What exactly Ron Mallett doing for time machine here?
Here Ron Mallett pouring liquid chemical on array of lasers for progress of time machine. I didn't understand it.
What exactly Ron Mallett doing for time machine here?
He is posing for a picture. He is not running a time machine.
The source you linked is a non-technical news article that makes science sound a lot like science fiction. Nobody is working on a time machine that will let him visit his dead father. There are no time machines that are remotely practical. Some are questionable even theoretically.
One "time machine" takes advantage of distortions of time in extreme gravitational fields. Two very accurate clocks were put in fast military jets. One jet flew east around the world. The other flew west. As predicted by General relativity, one clock ran slightly slower. The other slightly faster. The difference was a few microseconds.
If you were to repeat the experiment in orbit around a rapidly spinning black hole, the effect is much bigger. One clock could arrive before it left.
This works better as science fiction than as a practical time machine. The nearest black hole is many light years away, well beyond any trip we will ever be able to make. If you ignore that, a trip of many light years would take many, many years. If you ignore that, you still have to survive the extreme heat, radiation, and gravity near a black hole. If you put a spinning black hole near enough Earth to be useful, it would likely tear apart the Sun.
Another time travel machine uses worm holes. Worm holes are theoretically possible according to General Relativity. But that does not mean any actually exist. No evidence for them has ever been found by astronomers.
If they did exist, some types would collapse very quickly from gravitational effects.

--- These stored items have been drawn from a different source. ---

First-principles data

r2SCAN gives sodium manganese vanadium selenide (Na2MnV2Se6) [C2/m, monoclinic] a plasma frequency of 0.26 eV, a rms Fermi velocity of 0.91 ×10⁵ m/s, a resistivity times mean free path of 715 ×10⁻¹⁶ Ω m², a lowest plasma frequency of 0.20 eV, a highest plasma frequency of 0.30 eV and a resistivity times mean free path along best axis of 555 ×10⁻¹⁶ Ω m².

r2SCAN predicts that intermetallic Ca2Pd2Ag [C2/c, monoclinic] has a plasma frequency of 4.03 eV, a rms Fermi velocity of 6.85 ×10⁵ m/s, a resistivity times mean free path of 21.4 ×10⁻¹⁶ Ω m², a lowest plasma frequency of 3.62 eV, a highest plasma frequency of 4.39 eV and a resistivity times mean free path along best axis of 18.3 ×10⁻¹⁶ Ω m².

r2SCAN gives intermetallic Mg2Ag5Ga2 [C2/c, monoclinic] a plasma frequency of 5.06 eV, a rms Fermi velocity of 7.92 ×10⁵ m/s, a resistivity times mean free path of 16.4 ×10⁻¹⁶ Ω m², a lowest plasma frequency of 4.76 eV, a highest plasma frequency of 5.37 eV and a resistivity times mean free path along best axis of 14.6 ×10⁻¹⁶ Ω m².

r2SCAN gives intermetallic CaSc4Pd5 [P4/mmm, tetragonal] a plasma frequency of 5.14 eV, a rms Fermi velocity of 5.99 ×10⁵ m/s, a resistivity times mean free path of 11.8 ×10⁻¹⁶ Ω m², a lowest plasma frequency of 3.75 eV, a highest plasma frequency of 5.71 eV and a resistivity times mean free path along best axis of 9.81 ×10⁻¹⁶ Ω m².

r2SCAN predicts that intermetallic Mg5InAl2 [I4/mcm, tetragonal] has a plasma frequency of 5.41 eV, a rms Fermi velocity of 8.28 ×10⁵ m/s, a resistivity times mean free path of 14.8 ×10⁻¹⁶ Ω m², a lowest plasma frequency of 5.31 eV, a highest plasma frequency of 5.60 eV and a resistivity times mean free path along best axis of 14.8 ×10⁻¹⁶ Ω m².

r2SCAN predicts that C3Nb4P3Ti2 [C2/c, monoclinic] has a plasma frequency of 3.54 eV, a rms Fermi velocity of 5.12 ×10⁵ m/s, a resistivity times mean free path of 20.8 ×10⁻¹⁶ Ω m², a lowest plasma frequency of 3.48 eV, a highest plasma frequency of 3.65 eV and a resistivity times mean free path along best axis of 20.6 ×10⁻¹⁶ Ω m².

r²SCAN+rVV10 gives La8PSe4S3 [R-3m] a plasma frequency of 3.49 eV, a rms Fermi velocity of 5.16 ×10⁵ m/s, a resistivity times mean free path of 21.9 ×10⁻¹⁶ Ω m², a lowest plasma frequency of 2.87 eV, a highest plasma frequency of 3.77 eV and a resistivity times mean free path along best axis of 19.3 ×10⁻¹⁶ Ω m².

r2SCAN predicts that intermetallic Ca2Zn3Al6 [P-62m, hexagonal] has a plasma frequency of 3.77 eV, a rms Fermi velocity of 5.96 ×10⁵ m/s, a resistivity times mean free path of 22.3 ×10⁻¹⁶ Ω m², a lowest plasma frequency of 3.35 eV, a highest plasma frequency of 4.51 eV and a resistivity times mean free path along best axis of 15.3 ×10⁻¹⁶ Ω m².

Scientists have proposed ways of propping some open long enough to traverse them. Unfortunately, this requires exotic forms of matter that are probably impossible. For one thing they must have negative mass. Very loosely, you might say that if you give me anti-gravity, I will give you time travel.

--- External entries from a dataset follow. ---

DFT results

* V₂OF₇ [Cm, No. 8]: r2SCAN+U+rVV10 and HSE06 (remark: signs depend on the cell's orientation) e31 0.30 C/m2, e32 -0.02 C/m2, e33 0.31 C/m2, e35 -0.47 C/m2
* VZn₂IO₇ [Pc, No. 7]: r²SCAN (remark: signs depend on the cell's orientation) e31 -0.45 C/m2, e32 -0.90 C/m2, e33 -0.87 C/m2, e35 -0.06 C/m2
* MoSr₂BaN₄ [Pmn2₁, No. 31]: r²SCAN (remark: signs depend on the cell's orientation) e15 0.26 C/m2, e24 0.29 C/m2, e31 0.59 C/m2, e32 0.47 C/m2, e33 -0.89 C/m2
Computed values

| Compound | Method | net spin moment [μ_B/atom] |
|---|---|---|
| Ti2Ni-type Mg$_{2}$Pd | r²SCAN | 0.00 |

However, suppose you have a wormhole and did prop it open. If you could accelerate one end, it would be possible for a trip through it to arrive in the past.
Getting back to Ron Mallet, his ideas seem to be that you can create a ring laser that produces a detectable change in time, something like jets flying clocks around the Earth in opposite directions. So far, he hasn't detected anything. Some people have doubts that it is possible. Some are willing to wait and see.